Your objective: Copy out each line of the data below in which "that" appears.
#### Available records
DFT results

We ran rVV10 on C17H10N5O8Te4 (P-1) and found that its atomic volume is 13 Å^3/atom. When ZrWS3Se (Pm) (+4.5% strain applied along the [001] axis) is calculated with GFN1-xTB (tight binding) (remark: doubtful: it relaxed to a cell whose proportions differ from the given one's by over 8%), the atomic volume is 20 Å^3/atom. When Ta5NbC2As2 (Amm2) is calculated with DFT (r2SCAN), the atomic volume is 15 Å^3/atom. We ran rVV10 on CdAsI (P21/m) and found that its atomic volume is 35 Å^3/atom.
First-principles data

MACE-MPA-0 (machine-learned potential) run on GaFe2Si (P-6m2) finished: Hill shear modulus = 75.42 GPa, Hill-averaged Young's modulus = 191.3 GPa, elastic stiffness c11 = 260.6 GPa, elastic stiffness c12 = 117.1 GPa, elastic stiffness c13 = 64.19 GPa, elastic stiffness c33 = 234.8 GPa
MACE-MPA-0 (machine-learned potential) run on In3As2Sb (Cm), ordered, space group Cm, 44% unlike pairs finished: Hill shear modulus = 18.15 GPa, Hill-averaged Young's modulus = 48.11 GPa, Poisson's ratio from the Hill-averaged bulk and shear moduli = 0.325, Vickers hardness predicted by an empirical model = 2.741 GPa, aggregate compressional wave velocity V_P = 3.616 km/s, aggregate shear-wave velocity V_S = 1.841 km/s
PET-MAD-S 1.6 (machine-learned potential) run on Mo2NbTa (P2/m) finished: Hill shear modulus = 64.60 GPa, Hill-averaged Young's modulus = 170.1 GPa, Poisson's ratio from the Hill-averaged bulk and shear moduli = 0.316, aggregate compressional wave velocity V_P = 4.567 km/s, aggregate shear-wave velocity V_S = 2.367 km/s, elastic Debye temperature θ_D = 308.2 K
SevenNet-0 (machine-learned potential) run on MoTaC2 (P4/mmm) finished: Hill shear modulus = 66.16 GPa, Hill-averaged Young's modulus = 184.9 GPa, elastic stiffness c11 = 368.4 GPa, elastic stiffness c12 = 278.8 GPa, elastic stiffness c13 = 229.9 GPa, elastic stiffness c33 = 494.2 GPa
GGA-PBE run on zinc-blende SiGe finished: Hill shear modulus = 55.32 GPa, Hill-averaged Young's modulus = 133.1 GPa, total energy with respect to the Pmna structure = 12.16 meV/atom
SevenNet-l3i5 (machine-learned potential) run on Li2LuInO4 (I-4m2) finished: Hill shear modulus = 44.66 GPa, Hill-averaged Young's modulus = 115.6 GPa, elastic stiffness c11 = 196.3 GPa, elastic stiffness c12 = 153.2 GPa, elastic stiffness c13 = 72.14 GPa, elastic stiffness c33 = 69.90 GPa
GGA-PBEsol run on AlGa2SbAs2 (P3m1) finished: Hill shear modulus = 34.27 GPa, Hill-averaged Young's modulus = 86.63 GPa, elastic stiffness c11 = 109.1 GPa, elastic stiffness c12 = 38.88 GPa, elastic stiffness c13 = 31.90 GPa, elastic stiffness c33 = 126.8 GPa
PET-OMat-S (machine-learned potential) run on ZnIn2S4 (ZIS) (Ama2) finished: Hill shear modulus = 18.67 GPa, Hill-averaged Young's modulus = 46.95 GPa, highest Γ-point phonon frequency of the simulation cell = 317.4 1/cm, configurational energy (I-4 ordering taken as zero) = 12.57 meV/atom, Poisson's ratio from the Hill-averaged bulk and shear moduli = 0.257, aggregate compressional wave velocity V_P = 3.774 km/s
GGA-PBE run on Fe4N (tetrairon nitride) (Pm-3m) (remark: doubtful) finished: Hill shear modulus = 49.84 GPa, Hill-averaged Young's modulus = 139.2 GPa, elastic stiffness c11 = 329.4 GPa, elastic stiffness c12 = 171.8 GPa, elastic stiffness c44 = 36.35 GPa, Poisson's ratio from the Hill-averaged bulk and shear moduli = 0.397; vs expt.: Young's modulus = 159 GPa (powder, nanoindentation)
GGA-PBE run on cubic SrTiO3 (Pm-3m) finished: Hill shear modulus = 108.9 GPa, Hill-averaged Young's modulus = 269.4 GPa, elastic stiffness c11 = 314.0 GPa, elastic stiffness c12 = 98.66 GPa, elastic stiffness c44 = 109.8 GPa; vs expt.: shear modulus = 116.78 GPa (perovskite, cubic, 298 K, Hill average of single-crystal constants, ultrasonic pulse), Young's modulus = 285 GPa, C11 = 316 GPa (cubic perovskite), C12 = 100.64 GPa (cubic, single crystal, 298 K), C44 = 123.6 GPa (single crystal, 293 K, ultrasonic)
PET-OMat-S (machine-learned potential) run on Pb3Si4Ge7 (Cm) finished: Hill shear modulus = 29.43 GPa, Hill-averaged Young's modulus = 73.92 GPa
MACE-MPA-0 (machine-learned potential) run on GePN3 (Amm2) finished: Hill shear modulus = 105.2 GPa, Hill-averaged Young's modulus = 262.4 GPa, Poisson's ratio from the Hill-averaged bulk and shear moduli = 0.247, aggregate compressional wave velocity V_P = 8.898 km/s, aggregate shear-wave velocity V_S = 5.157 km/s, elastic Debye temperature θ_D = 739.6 K
MACE-MPA-0 (machine-learned potential) run on MgTiCo6C2 (P4/mmm) finished: Hill shear modulus = 85.57 GPa, Hill-averaged Young's modulus = 223.6 GPa, elastic stiffness c11 = 359.6 GPa, elastic stiffness c12 = 111.0 GPa, elastic stiffness c13 = 112.5 GPa, elastic stiffness c33 = 344.6 GPa
DFT-LDA run on Ti2N2IBr (Pmm2) (remark: doubtful) finished: Hill shear modulus = 41.74 GPa, Hill-averaged Young's modulus = 102.4 GPa, Poisson's ratio from the Hill-averaged bulk and shear moduli = 0.226
SevenNet-0+D3(BJ) (machine-learned potential) run on ScCu3Ga2O6 (C2/m) finished: Hill shear modulus = 40.85 GPa, Hill-averaged Young's modulus = 111.8 GPa
PET-OMAD-S (machine-learned potential) run on ReMoO6 (P4mm) finished: Hill shear modulus = 110.0 GPa, Hill-averaged Young's modulus = 283.4 GPa, elastic stiffness c11 = 371.9 GPa, elastic stiffness c12 = 239.0 GPa, elastic stiffness c13 = 100.4 GPa, elastic stiffness c33 = 396.8 GPa
SevenNet-0 (machine-learned potential) run on AlBaBO3F2 (P-62c) finished: Hill shear modulus = 34.44 GPa, Hill-averaged Young's modulus = 88.21 GPa, elastic stiffness c11 = 139.2 GPa, elastic stiffness c12 = 68.82 GPa, elastic stiffness c13 = 33.35 GPa, elastic stiffness c33 = 85.88 GPa
PET-MAD-S 1.6 (machine-learned potential) run on InScYN3 (P3m1) finished: Hill shear modulus = 105.8 GPa, Hill-averaged Young's modulus = 263.7 GPa, elastic stiffness c11 = 337.4 GPa, elastic stiffness c12 = 98.06 GPa, elastic stiffness c13 = 83.26 GPa, elastic stiffness c33 = 351.9 GPa
PET-OMAD-S (machine-learned potential) run on CdCsIBr2 (P4/mmm) finished: Hill shear modulus = 13.45 GPa, Hill-averaged Young's modulus = 34.65 GPa, elastic stiffness c11 = 50.47 GPa, elastic stiffness c12 = 16.58 GPa, elastic stiffness c13 = 15.37 GPa, elastic stiffness c33 = 49.69 GPa
EAM (force field) run on PtCuAl (P3m1) (remark: doubtful: it relaxed to a cell whose proportions differ from the given one's by over 8%) finished: Hill shear modulus = 45.98 GPa, Hill-averaged Young's modulus = 125.0 GPa, elastic stiffness c11 = 236.2 GPa, elastic stiffness c12 = 129.9 GPa, elastic stiffness c13 = 96.95 GPa, elastic stiffness c33 = 215.2 GPa
GGA-PBEsol run on Al3PAsSb (Cm) finished: Hill shear modulus = 37.13 GPa, Hill-averaged Young's modulus = 94.48 GPa, Poisson's ratio from the Hill-averaged bulk and shear moduli = 0.272, Vickers hardness predicted by an empirical model = 5.606 GPa, aggregate compressional wave velocity V_P = 5.760 km/s
SevenNet-l3i5+D3(BJ) (machine-learned potential) run on Ge5HfN8 (R-3m) finished: Hill shear modulus = 123.9 GPa, Hill-averaged Young's modulus = 309.5 GPa, elastic stiffness c11 = 406.9 GPa, elastic stiffness c12 = 145.9 GPa, elastic stiffness c13 = 103.4 GPa, elastic stiffness c33 = 346.8 GPa
MACE-MPA-0 (machine-learned potential) run on PdSi (palladium monosilicide) (P213), lattice fixed to that of CoSi finished: Hill shear modulus = 155.3 GPa, Hill-averaged Young's modulus = 425.8 GPa, elastic stiffness c11 = 768.6 GPa, elastic stiffness c12 = 442.2 GPa, elastic stiffness c44 = 150.2 GPa
PET-OMat-S (machine-learned potential) run on Sn6CuAu2Pt3 (P-3m1) finished: Hill shear modulus = 22.00 GPa, Hill-averaged Young's modulus = 61.10 GPa, elastic stiffness c11 = 106.7 GPa, elastic stiffness c12 = 79.53 GPa, elastic stiffness c13 = 74.58 GPa, elastic stiffness c33 = 163.3 GPa
EAM (force field) run on Fe2CoPd (P4/mmm) finished: Hill shear modulus = 38.36 GPa, Hill-averaged Young's modulus = 106.4 GPa, elastic stiffness c11 = 223.8 GPa, elastic stiffness c12 = 127.2 GPa, elastic stiffness c13 = 158.8 GPa, elastic stiffness c33 = 152.0 GPa
PET-OMAD-S (machine-learned potential) run on CsGeClI2 (Pmmm) finished: Hill shear modulus = 10.46 GPa, Hill-averaged Young's modulus = 26.86 GPa, Poisson's ratio from the Hill-averaged bulk and shear moduli = 0.284, aggregate compressional wave velocity V_P = 2.758 km/s, aggregate shear-wave velocity V_S = 1.514 km/s, elastic Debye temperature θ_D = 152.2 K
PET-OMat-S (machine-learned potential) run on AlGa2ScN4 (P-42m) finished: Hill shear modulus = 76.24 GPa, Hill-averaged Young's modulus = 197.3 GPa, elastic stiffness c11 = 228.1 GPa, elastic stiffness c12 = 128.6 GPa, elastic stiffness c13 = 125.2 GPa, elastic stiffness c33 = 224.0 GPa
vdW-DF-C09 run on ZrNF (zirconium nitride fluoride) (F-43m) finished: Hill shear modulus = 71.30 GPa, Hill-averaged Young's modulus = 192.4 GPa, elastic stiffness c11 = 433.6 GPa, elastic stiffness c12 = 103.3 GPa, elastic stiffness c44 = 37.37 GPa
GGA-PBE run on β-tin nitride finished: Hill shear modulus = 34.38 GPa, Hill-averaged Young's modulus = 93.26 GPa, elastic stiffness c11 = 143.1 GPa, elastic stiffness c12 = 98.05 GPa, elastic stiffness c13 = 64.87 GPa, elastic stiffness c33 = 241.1 GPa; vs expt.: Sn3N4 (γ, spinel, Fd-3m): shear modulus = 64 GPa (nanoindentation)
GGA-PBE run on ZnTe (zinc telluride) finished: Hill shear modulus = 22.50 GPa, Hill-averaged Young's modulus = 57.72 GPa, elastic stiffness c11 = 64.08 GPa, elastic stiffness c12 = 34.29 GPa, elastic stiffness c44 = 29.67 GPa; vs expt.: shear modulus = 23.5 GPa, Young's modulus = 61.1 GPa, C11 = 72.2 GPa (cubic), C12 = 40.7 GPa (cubic), C44 = 31.2 GPa (300 K)
GGA-PBEsol run on Ca2Rb2Cl5Br (Cmmm) finished: Hill shear modulus = 11.93 GPa, Hill-averaged Young's modulus = 30.91 GPa, Poisson's ratio from the Hill-averaged bulk and shear moduli = 0.296, aggregate compressional wave velocity V_P = 3.895 km/s, aggregate shear-wave velocity V_S = 2.097 km/s
PET-OMAD-S (machine-learned potential) run on Al5P4As (I-4) finished: Hill shear modulus = 41.21 GPa, Hill-averaged Young's modulus = 105.4 GPa, elastic stiffness c11 = 125.3 GPa, elastic stiffness c12 = 51.32 GPa, elastic stiffness c13 = 60.98 GPa, elastic stiffness c33 = 116.2 GPa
########
Exercise result:
We ran rVV10 on C17H10N5O8Te4 (P-1) and found that its atomic volume is 13 Å^3/atom. When ZrWS3Se (Pm) (+4.5% strain applied along the [001] axis) is calculated with GFN1-xTB (tight binding) (remark: doubtful: it relaxed to a cell whose proportions differ from the given one's by over 8%), the atomic volume is 20 Å^3/atom. When Ta5NbC2As2 (Amm2) is calculated with DFT (r2SCAN), the atomic volume is 15 Å^3/atom. We ran rVV10 on CdAsI (P21/m) and found that its atomic volume is 35 Å^3/atom.
MACE-MPA-0 (machine-learned potential) run on PdSi (palladium monosilicide) (P213), lattice fixed to that of CoSi finished: Hill shear modulus = 155.3 GPa, Hill-averaged Young's modulus = 425.8 GPa, elastic stiffness c11 = 768.6 GPa, elastic stiffness c12 = 442.2 GPa, elastic stiffness c44 = 150.2 GPa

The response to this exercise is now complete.